On the evening of September 10, 1995, Bill and his wife, Tina, left their Naperville apartment (which they shared with Tina’s mother, Marianne Miceli) to go to a drive-in movie. Shortly thereafter, a fire started in the apartment. Marianne called 911 for help but later tragically died from smoke inhalation.
At the time, authorities believed the fire was suspicious because it was a fast, hot fire and there were no obvious signs of accidental ignition. Police officers suspected Bill from the beginning, confiscating his shoes to check for accelerant. Bill and Tina were questioned over the course of several days. Bill maintained his innocence and made statements to help the investigation.
In 1997, Bill was convicted of murder and aggravated arson, and sentenced to 45 years in prison based on a “confession” now proven false and arson findings that are no longer scientifically reliable.

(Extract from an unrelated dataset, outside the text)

0.4963], ["La", 0.0738, 0.2789, 0.5608], ["O", 0.9411, 0.1491, 0.6974], ["O", 0.3324, 0.9845, 0.6254], ["La", 0.0158, 0.7465, 0.5358], ["O", 0.3595, 0.8451, 0.9736], ["O", 0.4168, 0.4095, 0.9646], ["O", 0.6526, 0.419, 0.823], ["O", 0.4714, 0.8096, 0.5889], ["O", 0.5415, 0.315, 0.7179], ["Hf", 0.5954, 0.1448, 0.9125], ["O", 0.5453, 0.5977, 0.5913], ["O", 0.0969, 0.6098, 0.8005], ["O", 0.672, 0.4636, 0.5469], ["O", 0.2571, 0.9456, 0.5513], ["O", 0.7062, 0.1335, 0.8625], ["O", 0.909, 0.3794, 0.5308], ["Hf", 0.2796, 0.3213, 0.6326], ["O", 0.9082, 0.4337, 0.8059], ["Hf", 0.514, 0.7049, 0.6407], ["O", 0.3149, 0.6799, 0.5621], ["O", 0.0443, 0.9677, 0.874], ["O", 0.5997, 0.6224, 0.6856], ["O", 0.3091, 0.2127, 0.7636], ["O", 0.1684, 0.3906, 0.9515], ["La", 0.5906, 0.6288, 0.8103], ["O", 0.1403, 0.4214, 0.6205], ["Hf", 0.795, 0.8191, 0.8153], ["O", 0.5419, 0.2321, 0.7955], ["Hf", 0.5947, 0.1569, 0.5516], ["Hf", 0.496, 0.8887, 0.8545], ["O", 0.9971, 0.087, 0.5354], ["O", 0.5689, 0.8735, 0.6654], ["O", 0.8955, 0.9347, 0.9632], ["Hf", 0.9258, 0.2609, 0.8089], ["O", 0.7151, 0.2085, 0.6724], ["O", 0.9989, 0.8258, 0.7106], ["La", 0.8863, 0.0685, 0.9056], ["La", 0.8895, 0.0633, 0.5908], ["Hf", 0.7272, 0.0771, 0.8045], ["O", 0.4561, 0.0625, 0.5431], ["O", 0.9637, 0.62, 0.7366], ["Hf", 0.072, 0.0167, 0.8146], ["O", 0.3786, 0.2389, 0.8658], ["O", 0.4769, 0.1824, 0.955], ["O", 0.8699, 0.8593, 0.6055], ["O", 0.4688, 0.5098, 0.8657], ["La", 0.7984, 0.4555, 0.8737], ["Hf", 0.8569, 0.2894, 0.681], ["O", 0.8099, 0.9504, 0.7657], ["O", 0.3516, 0.788, 0.6618], ["Hf", 0.4984, 0.3449, 0.8427]]}, "definitions": "The barrier for holes is the channel's valence edge less the insulator's, and that for electrons is the insulator's conduction edge less the channel's. By our own rule, the glass's valence edge passes over one filled level for every 20 anions, which in oxides usually puts it 0.2 to 0.7 eV under the highest, and with nitrogen can put it further. Its conduction edge passes over up to as many empty levels that are spread over fewer than ten atoms.", "run_times": ["r²SCAN and HSE06 on the channel's crystal in our DFT code (8 atoms): 118 s on 16 vCPUs (AMD EPYC).", "melt, quench and vibrations of the glass with PET-MAD, 6 runs (87 atoms): 775 to 842 s each on 4 vCPUs (Intel Xeon).", "r²SCAN relaxation of the glass in our DFT code, 6 runs (87 atoms): 113 to 552 s each on 16 vCPUs (AMD EPYC, Intel Xeon).", "levels of the glass in our DFT code, once with HSE06 and twice with dielectric-dependent PBE0, 6 runs (87 atoms): 281 to 565 s each on 16 vCPUs (AMD EPYC).", "melt and quench of the insulator on the channel with PET-MAD, 10 runs (245 atoms): 1,143 to 1,489 s each on 16 vCPUs (AMD EPYC).", "r²SCAN relaxation of the stack in our DFT code, 10 runs (245 atoms): 342 to 859 s each on 16 vCPUs (AMD EPYC, Intel Xeon)."]}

Bill’s false “confession” came after he had been held in jail for two weeks and immediately followed 15 hours of questioning and being served divorce papers at the station. Bill stated that he had spilled vodka and then knocked a lit cigarette onto the vodka-soaked newspapers. The authorities argued that Bill intentionally started the fire to recover insurance money and better his living situation. Before trial, Bill disputed the statements he made after hours of interrogation and without sleep or food, and argued that he told the officers what they wanted to hear.
IIP began working on Bill’s case in 2012. At a December 2016 post-conviction hearing, Bill’s legal team, including Lauren Kaeseberg, Legal Director of IIP’s Chicago office, presented evidence of his innocence that showed the original arson findings are unreliable when analyzed under modern arson science and fire investigation techniques. All experts testified it is impossible to start a fire with vodka and a lit cigarette. In fact, the State’s own witness, an ATF senior special agent, conceded that Amor was not in the apartment when the fire started.

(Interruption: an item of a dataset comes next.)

[-1.625, 4.685, 5.514], [-4.865, -0.943, 5.524], [-6.466, 1.88, 5.532], [-1.622, -0.934, 5.512], [-3.251, 1.877, 5.549], [-4.861, 4.66, 5.545], [-4.869, 2.804, 8.298], [-6.482, 0.033, 8.106], [-1.591, 2.833, 8.072], [-3.255, -0.031, 8.086], [-1.624, -0.937, 7.487], [-4.863, 4.639, 7.523], [-6.489, -3.754, 7.468], [-1.625, 4.71, 7.491], [-4.884, -0.966, 7.508], [-3.252, 1.877, 7.537], [-6.45, 1.904, 7.503], [-4.878, -2.845, 8.125], [-3.257, 5.616, 8.124], [-0.006, -0.002, 8.124], [-1.658, 4.767, 10.766], [-4.967, -1.036, 10.721], [-3.356, 1.971, 10.371], [-4.889, -2.918, 10.109], [-3.336, 5.631, 10.106], [-6.304, 2.057, 10.697], [-8.075, 2.779, 10.085], [-1.611, 2.867, 10.049], [-6.486, 0.106, 10.086], [-3.306, -0.002, 10.076], [-4.883, 4.497, 10.669], [-6.555, -3.783, 10.884], [-1.627, -0.92, 10.819], [-4.302, 2.789, 12.636], [-6.585, 0.39, 12.781], [-3.62, -0.015, 12.599], [-1.546, 3.106, 12.879], [-6.716, 3.442, 13.096], [-2.817, 5.449, 13.167], [-5.338, -2.003, 13.249], [-1.196, 0.531, 13.035], [-5.119, 4.855, 14.616], [-4.791, 0.775, 14.738], [-1.413, 7.244, 14.702], [-0.776, 4.765, 15.058], [-3.083, 3.131, 15.128], [-2.542, -1.08, 14.902], [-6.357, -3.87, 15.29], [-2.907, 5.475, 16.451], [-5.929, 2.75, 15.953], [-2.313, 1.084, 16.492], [-5.011, -1.612, 16.007], [-4.888, 0.707, 17.483], [-1.098, 3.432, 17.339], [-5.636, 4.856, 17.429], [-1.895, 7.922, 17.235], [-3.695, 3.091, 17.808], [-7.291, 0.157, 18.737], [-2.868, -1.152, 17.674], [-6.45, -3.96, 19.043], [-5.281, -1.583, 18.934], [-2.612, 1.011, 19.285], [-6.147, 2.616, 19.022], [-3.39, 5.378, 19.243], [-5.121, 0.549, 20.444], [-1.718, 3.42, 20.116], [-5.802, 4.98, 20.4], [-2.236, 7.692, 19.899]]}}], "notes_on_the_results": {"notes": ["at electron barriers under 0.37 eV the Fermi level is inside r²SCAN's own conduction band, whose electrons may hold the barrier up"]}, "run_times": ["structure search with the learned potential PET-MAD (174 atoms): 682 s on 16 vCPUs (AMD EPYC).", "r²SCAN relaxation in our DFT code (174 atoms): 142 s on 16 vCPUs (Intel Xeon).", "r²SCAN single point in our DFT code (174 atoms): 1,554 s on 16 vCPUs (Intel Xeon)."]}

In April 2017, based on the evidence presented in the December hearing, a DuPage County judge vacated Bill’s conviction and ordered a new trial. In Judge Liam Brennan’s ruling, he concluded:
“…there can be no question that the lynchpin of the State’s case at trial was the defendant’s confession, which the State and Defense experts today agree is scientifically impossible. Whatever the reasons for the Defendant’s scientifically impossible confession, the new evidence places the evidence presented at trial in a different light and undercuts this Court’s confidence in the factual correctness of the guilty verdict.”
Despite the court’s findings and overwhelming evidence of Bill’s actual innocence, the DuPage County State’s Attorney plans to retry the case. A January 2018 trial date has been set. An incredible legal team continues to represent Bill at his retrial along with IIP’s Lauren Kaeseberg. Tara Thompson of the Exoneration Project in Chicago leads the trial team, which includes Kevin Caraher (recipient of IIP’s 2017 “Defender of the Innocent” award) from the law firm Cozen O’Connor and Erica Nichols Cook, former IIP staff attorney who first opened Bill’s case.
False confessions and faulty forensic science are two of the leading causes of wrongful convictions in this country. Of the 2,120 exonerations nationwide since 1989, false confessions played a role in in 253 (12%) and faulty forensic science played a role in 509 (24%) according to the National Registry of Exonerations (as of November 2017).